Saturday, July 13, 2013

Life as a constant suicide

Back when I was in middle school, which used to be in this building within the courtyard of a Catholic church and a cemetery, I would fantasize about being dead. About how it would feel like to be dead.


During breaks, on the semi-basement corridor which had classrooms on the left and windows to the cemetery on the right, I would force myself to imagine the experience of death. Although I perfectly understood that once dead one should stop feeling, the curiosity and fascination was so strong and spellbinding that I could not stop day dreaming about it. The curiosity steadily developed into an intense desire of experiencing death. Right then and there. The desire wasn't for suicide, but for an instant and natural ceasing to exist. So that I could understand the fact of not being. I desperately wanted to burn all stages of my life in a second and get to experience that one minute before and whatever else was after. I wasn't curious about whether there was anything after, I was obsessed with the experience itself. This is how my obsession with experiencing nothingness started.


Later, in high school, I remember I would stare at myself in the mirror for days, imagining myself older and being yet again eager to burn the stages, finding myself to be another. Normally, people would use this technique to see themselves better, wiser, cooler or more accomplished than they are in the present. They would essentially use it as an inspirational device. I would use it just to escape the burden of being and thus simulate the experience of not being. I wasn't Peter Pan going off to live in Neverland out of fear of growing up. Nor was I, in case I need to stress, MK Alice falling into Wonderland out of a basic need to cope with ritual abuse. I was Mary, with Moon in Scorpio, going off to stop living out of a personal, deep, and intense curiosity.

Over 4 years and two point-at-myself-and-shoot cameras later, at University, my desire to use myself or others as models in my pictures stopped and, without any notice, my fascination of shadows appeared and started to weave itself into my obsession of not being. Until recently, I was unaware of this weaving, and explained my tendency to notice and shoot shadows or desire to create and record them as my means of expressing anger at the injustice of not having proper equipment and injustice of equipment in general. I thought of myself as a dadaist in the relaxed, mainstream sense. Until recently.


In the last two years, however, I was forced on many occasions to think of the less further future, but still far enough to surpass my daily, monthly or yearly goals. To surpass my current day dreams or reveries. And I couldn't. I found myself trying hard to imagine a course that my life would be expected or need to take, imagining the path and not the end. And I couldn't. I couldn't see anything at all. As if there was nothing. And then I finally knew I had day dreamed about nothing for so long that it eventually caught up with me and managed to engulf me enough to not exist anymore in the future or for the future. To almost not exist at all, being constantly at the threshold of physical existence and mental nonexistence. I eventually became my own shadow.

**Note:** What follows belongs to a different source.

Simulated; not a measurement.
{"material": "P4₂/mnm SnO₂(101) on Pnma Mg₂SiO₄(100)", "family": "junctions of semiconductors and insulators", "design": {"substrate": "Mg2SiO4", "film": "SnO2", "fit": 1}, "method": "One abrupt interface between two stoichiometric slabs in vacuum, at 0 K, with the film strained to the substrate. Indices are on the axes of each space group's standard setting. Each crystal was relaxed beforehand in r²SCAN+rVV10 in VASP. The learned potential PET-MAD ranked its faces and endings, and with D3 chose the arrangement, and but for magnetic metals and some other magnets set the film's thinning and inner displacements and each slab's far face, which DFT holds as they are. r²SCAN+rVV10 in our DFT code (PAW, 480 eV, dipole correction) relaxed up to 6 Å on each side of the interface, and the same atoms of each slab alone, for up to three pairs of endings. The values are those of the pair with the highest work of separation less the cost of its two cuts, which is the potential's less what the bare slabs gain in DFT. Band edges are those of the unstrained bulk crystals in HSE06, plus any spin–orbit shift from r²SCAN in VASP, lined up by the atoms' potentials in each slab's middle, and followed to the interface along any field there.", "check_against_measurements": {"summary": "The valence offsets were compared with published measurements on 103 pairs, whatever face was measured, and the conduction offsets on 40, many of them derived from measured gaps. They were 0.91 and 0.93 eV off (root mean square). Half of the valence offsets were within 0.38 eV, but 19 missed by over 1 eV, and the worst by 3.9 eV. Sorted afterwards, those with a face that is said to be made neutral by a partly filled plane, or with a warning of a field, did no better than predicting no change, and those with a gap of over 6 eV were about 1.2 eV off. The work and the dipole are unchecked. About a fifth of the library was added after this comparison: most of its magnets, ordered alloys and semimetals, every crystal of over 24 atoms, and those with Pr, Nd or a noble gas.", "properties": {"valence offset": {"bar": "missed, with a mean error in a change of 0.92 eV, against a bar of 0.35 and 1.76 for predicting no change", "least_change_taken_as_resolved": "0.95 eV"}, "conduction offset": {"bar": "missed, with a mean error in a change of 0.70 eV, against a bar of 0.35 and 1.42 for predicting no change", "least_change_taken_as_resolved": "0.95 eV"}}}, "warnings": ["Only those faces of Mg₂SiO₄ that have small cells were tried, so it may have one of lower energy.", "Nothing tests how far the two crystals would react in time, or whether this interface could be grown. Other faces, endings or oxygen contents can give very different values."], "substrate": {"formula": "Mg2SiO4", "space_group": "Pnma", "lattice_lengths_A": [10.116, 5.941, 4.739], "face": "(100)", "cells_in_the_ending": 1, "outer_planes_before_relaxing": "Mg, O₂ at 0.6 Å, SiO at 1.3 Å, O at 1.7 Å", "on_the_relaxed_bare_face": "each element's outermost atom lies at a depth of 0.0 Å for Mg, 0.2 Å for O and 0.9 Å for Si", "hse06_gap_eV": 6.78, "r2scan_rvv10_gap_without_spin_orbit_coupling_eV": 5.67, "spin_orbit_coupling_included": false, "bare_ionisation_energy_eV": 6.57, "bare_electron_affinity_eV": -0.21}, "film": {"formula": "SnO2", "space_group": "P4_2/mnm", "lattice_lengths_A": [4.752, 4.752, 3.205], "face": "(101)", "cells_in_the_ending": 1, "outer_planes_before_relaxing": "O₂, Sn₂ at 0.8 Å, O₂ at 1.6 Å, O₂ at 2.7 Å", "on_the_relaxed_bare_face": "each element's outermost atom lies at a depth of 0.0 Å for O and 0.9 Å for Sn", "note": "The lattice lengths are the unstrained crystal's, and the bare levels the strained film's.", "hse06_gap_eV": 2.85, "r2scan_rvv10_gap_without_spin_orbit_coupling_eV": 1.75, "spin_orbit_coupling_included": true, "bare_ionisation_energy_eV": 8.66, "bare_electron_affinity_eV": 5.8}, "fit": "1 cell of SnO₂(101) on 1 of Mg₂SiO₄(100), with [010] along [001], in 28.2 Å² and 98 atoms; the film is strained by +3.6% and −0.3% in the plane and −1.2% along its normal", "values": {"valence_offset_eV": 0.11, "conduction_offset_eV": -3.81, "work_of_separation_J_per_m2": 1.83, "shortest_distance_across_A": 1.96, "interface_dipole_eV": 2.2, "alignment": "between types I and II, as the two valence edges are nearly level"}, "standard_errors": {}, "definitions": {"valence_offset_eV": "The film's valence edge less the substrate's.", "conduction_offset_eV": "The film's conduction edge less the substrate's.", "work_of_separation_J_per_m2": "The energy to part the interface into two relaxed slabs, with the film still strained.", "shortest_distance_across_A": "The shortest distance between an atom of the substrate and one of the film.", "interface_dipole_eV": "How far joining raises the film's levels against the substrate's, from where a common vacuum level puts them."}, "search": ["the learned potential PET-MAD, with D3's dispersion, relaxed 32 placings, and has a work of separation of 1.90 J/m² for this one", "Mg₂SiO₄ ends, before relaxing and in one cell of its face, in Mg, O₂ at 0.6 Å, SiO at 1.3 Å, O at 1.7 Å", "SnO₂ ends, before relaxing and in one cell of its face, in O₂, Sn₂ at 0.8 Å, O₂ at 1.6 Å, O₂ at 2.7 Å"], "other_endings": [], "bonding": "shortest distance across 1.96 Å (O–Mg, the film's atom first); contacts within 1.17 times their covalent radii and 0.7 Å of both atoms' shortest: O–Mg 7.1 per nm² at 1.96–2.26 Å, Sn–O 3.6 per nm² at 2.10 Å", "structure": {"cell_A": [[4.739, 0.0, 0.0], [0.0, 5.941, 0.0], [0.0, 0.0, 51.2]], "symbols": "Mg O O Si O O Mg Mg O O Si O O Mg Mg O O Si O O Mg Mg O O Si O O Mg Mg O O Si O O Mg Mg O O Si O O Mg Mg O O Si O O Mg Mg O O Si O O Mg O O Sn Sn O O O O Sn Sn O O O O Sn Sn O O O O Sn Sn O O O O Sn Sn O O O O Sn Sn O O O O Sn Sn O O", "substrate_atoms": 56, "positions_from_the_learned_potential_A": [[2.18, 4.46, 6.79], [1.32, 0.15, 7.0], [1.33, 2.82, 7.0], [1.98, 1.49, 7.68], [3.56, 1.49, 7.83], [3.47, 4.46, 8.18], [4.7, 2.93, 8.66], [4.7, 0.05, 8.66], [1.27, 1.49, 9.2], [1.12, 4.46, 9.58], [2.72, 4.46, 9.68], [3.43, 5.75, 10.37], [3.43, 3.16, 10.37], [2.39, 1.49, 10.91], [0.05, 4.46, 11.48], [1.06, 0.19, 12.09], [1.06, 2.78, 12.09], [0.35, 1.49, 12.79], [3.47, 1.49, 12.82], [3.69, 4.46, 13.2], [2.37, 2.97, 13.74], [2.37, 0.0, 13.74], [1.05, 1.49, 14.29], [1.27, 4.46, 14.67], [4.39, 4.46, 14.7], [3.68, 5.75, 15.4], [3.68, 3.16, 15.4], [4.7, 1.49, 16.01], [2.33, 4.46, 16.54], [1.31, 0.19, 17.15], [1.31, 2.78, 17.15], [2.02, 1.49, 17.85], [3.64, 1.49, 17.88], [3.42, 4.46, 18.25], [0.0, 2.97, 18.8], [0.0, 0.0, 18.8], [1.32, 1.49, 19.35], [1.1, 4.46, 19.73], [2.72, 4.46, 19.75], [3.43, 5.75, 20.46], [3.43, 3.16, 20.46], [2.41, 1.48, 21.07], [0.03, 4.46, 21.68], [1.05, 0.21, 22.13], [1.06, 2.78, 22.12], [0.36, 1.49, 22.85], [3.48, 1.51, 22.92], [3.7, 4.39, 23.5], [2.29, 3.05, 23.79], [2.43, 0.03, 23.91], [1.11, 1.52, 24.31], [1.28, 4.55, 24.55], [4.48, 4.56, 24.96], [3.73, 5.93, 25.54], [4.21, 3.3, 25.99], [0.33, 1.32, 26.08], [4.1, 2.68, 44.41], [3.59, 5.65, 44.41], [2.86, 1.35, 43.55], [0.09, 4.32, 43.55], [1.22, 0.14, 42.85], [1.72, 3.1, 42.85], [4.08, 4.55, 41.68], [3.61, 1.58, 41.68], [2.62, 3.26, 40.97], [0.32, 0.29, 40.97], [1.24, 1.97, 40.16], [1.71, 4.94, 40.15], [4.08, 0.43, 39.15], [3.61, 3.4, 39.15], [2.66, 5.08, 38.34], [0.29, 2.11, 38.34], [1.24, 3.8, 37.54], [1.71, 0.83, 37.54], [4.08, 2.29, 36.52], [3.61, 5.26, 36.52], [2.66, 1.0, 35.72], [0.29, 3.97, 35.72], [1.24, 5.65, 34.91], [1.71, 2.68, 34.91], [4.08, 4.14, 33.9], [3.61, 1.17, 33.9], [2.66, 2.86, 33.09], [0.29, 5.83, 33.09], [1.24, 1.57, 32.29], [1.71, 4.54, 32.29], [4.11, 0.02, 31.25], [3.58, 2.98, 31.24], [2.67, 4.69, 30.49], [0.29, 1.72, 30.46], [1.2, 3.44, 29.69], [1.77, 0.46, 29.77], [4.19, 1.8, 28.51], [3.55, 4.81, 28.61], [2.6, 0.62, 27.94], [0.42, 3.7, 27.83], [1.13, 5.47, 27.13], [1.73, 2.23, 27.09]], "relaxed_positions_A": [[2.18, 4.46, 6.79], [1.32, 0.15, 7.0], [1.33, 2.82, 7.0], [1.98, 1.49, 7.68], [3.56, 1.49, 7.83], [3.47, 4.46, 8.18], [4.7, 2.93, 8.66], [4.7, 0.05, 8.66], [1.27, 1.49, 9.2], [1.12, 4.46, 9.58], [2.72, 4.46, 9.68], [3.43, 5.75, 10.37], [3.43, 3.16, 10.37], [2.39, 1.49, 10.91], [0.05, 4.46, 11.48], [1.06, 0.19, 12.09], [1.06, 2.78, 12.09], [0.35, 1.49, 12.79], [3.47, 1.49, 12.82], [3.69, 4.46, 13.2], [2.37, 2.97, 13.74], [2.37, 0.0, 13.74], [1.05, 1.49, 14.29], [1.27, 4.46, 14.67], [4.39, 4.46, 14.7], [3.68, 5.75, 15.4], [3.68, 3.16, 15.4], [4.7, 1.49, 16.01], [2.33, 4.46, 16.54], [1.31, 0.19, 17.15], [1.31, 2.78, 17.15], [2.02, 1.49, 17.85], [3.64, 1.49, 17.88], [3.42, 4.46, 18.25], [0.0, 2.97, 18.8], [0.0, 0.0, 18.8], [1.32, 1.49, 19.35], [1.1, 4.46, 19.73], [2.72, 4.46, 19.75], [3.43, 5.75, 20.46], [3.43, 3.16, 20.46], [2.41, 1.48, 21.05], [0.03, 4.47, 21.65], [1.05, 0.21, 22.15], [1.06, 2.79, 22.14], [0.36, 1.5, 22.85], [3.48, 1.52, 22.94], [3.7, 4.4, 23.53], [2.29, 3.06, 23.78], [2.43, 0.04, 23.9], [1.11, 1.53, 24.33], [1.29, 4.56, 24.59], [4.48, 4.56, 25.0], [3.73, 5.93, 25.6], [4.23, 3.3, 26.02], [0.35, 1.32, 26.09], [4.13, 2.66, 44.42], [3.62, 5.63, 44.41], [2.89, 1.32, 43.55], [0.12, 4.29, 43.55], [1.25, 0.11, 42.86], [1.75, 3.08, 42.86], [4.11, 4.53, 41.69], [3.64, 1.56, 41.69], [2.65, 3.24, 40.97], [0.35, 0.27, 40.97], [1.27, 1.95, 40.16], [1.74, 4.92, 40.16], [4.11, 0.41, 39.15], [3.64, 3.38, 39.15], [2.69, 5.06, 38.35], [0.32, 2.09, 38.35], [1.27, 3.77, 37.54], [1.74, 0.8, 37.54], [4.11, 2.26, 36.53], [3.64, 5.23, 36.53], [2.69, 0.98, 35.72], [0.32, 3.95, 35.72], [1.27, 5.63, 34.92], [1.74, 2.66, 34.92], [4.11, 4.12, 33.9], [3.64, 1.15, 33.9], [2.69, 2.83, 33.1], [0.32, 5.8, 33.1], [1.27, 1.55, 32.29], [1.74, 4.52, 32.29], [4.14, -0.01, 31.27], [3.61, 2.95, 31.25], [2.7, 4.66, 30.49], [0.32, 1.69, 30.46], [1.22, 3.41, 29.71], [1.8, 0.44, 29.77], [4.2, 1.78, 28.53], [3.58, 4.77, 28.63], [2.64, 0.58, 27.92], [0.44, 3.67, 27.85], [1.14, 5.44, 27.16], [1.75, 2.21, 27.12]], "largest_force_eV_per_A": 0.066}, "run_times": ["structure search with the learned potential PET-MAD and D3 (98 atoms): 325 s on 16 vCPUs (AMD EPYC).", "r²SCAN+rVV10 potentials and edges of a bulk crystal in our DFT code, 2 runs (6 to 28 atoms): 6 to 7 s each on 16 vCPUs (Intel Xeon).", "HSE06 band edges of a bulk crystal in our DFT code, 2 runs (6 to 28 atoms): 5 to 14 s each on 16 vCPUs (AMD EPYC, Intel Xeon).", "r²SCAN+rVV10 relaxation of a slab in our DFT code, 3 runs (42 to 98 atoms): 33 to 271 s each on 16 vCPUs (AMD EPYC, Intel Xeon).", "r²SCAN+rVV10 single point of a slab in our DFT code, 3 runs (42 to 98 atoms): 16 to 69 s each on 16 vCPUs (AMD EPYC, Intel Xeon)."]}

As my own shadow, I am not Peter Pan, living happily ever after in Neverland. Nor am I part of the Peter Pan Generation, delaying the happily never after into Realitybitesland. I am Mary Revery, daydreaming sterilely ever after into nonexistence. And that makes me feel exactly what I longed to feel from the very beginning. Nothing. And my only reason of still existing is to prolong its experience. In an absurd hedonist way. Until the true end.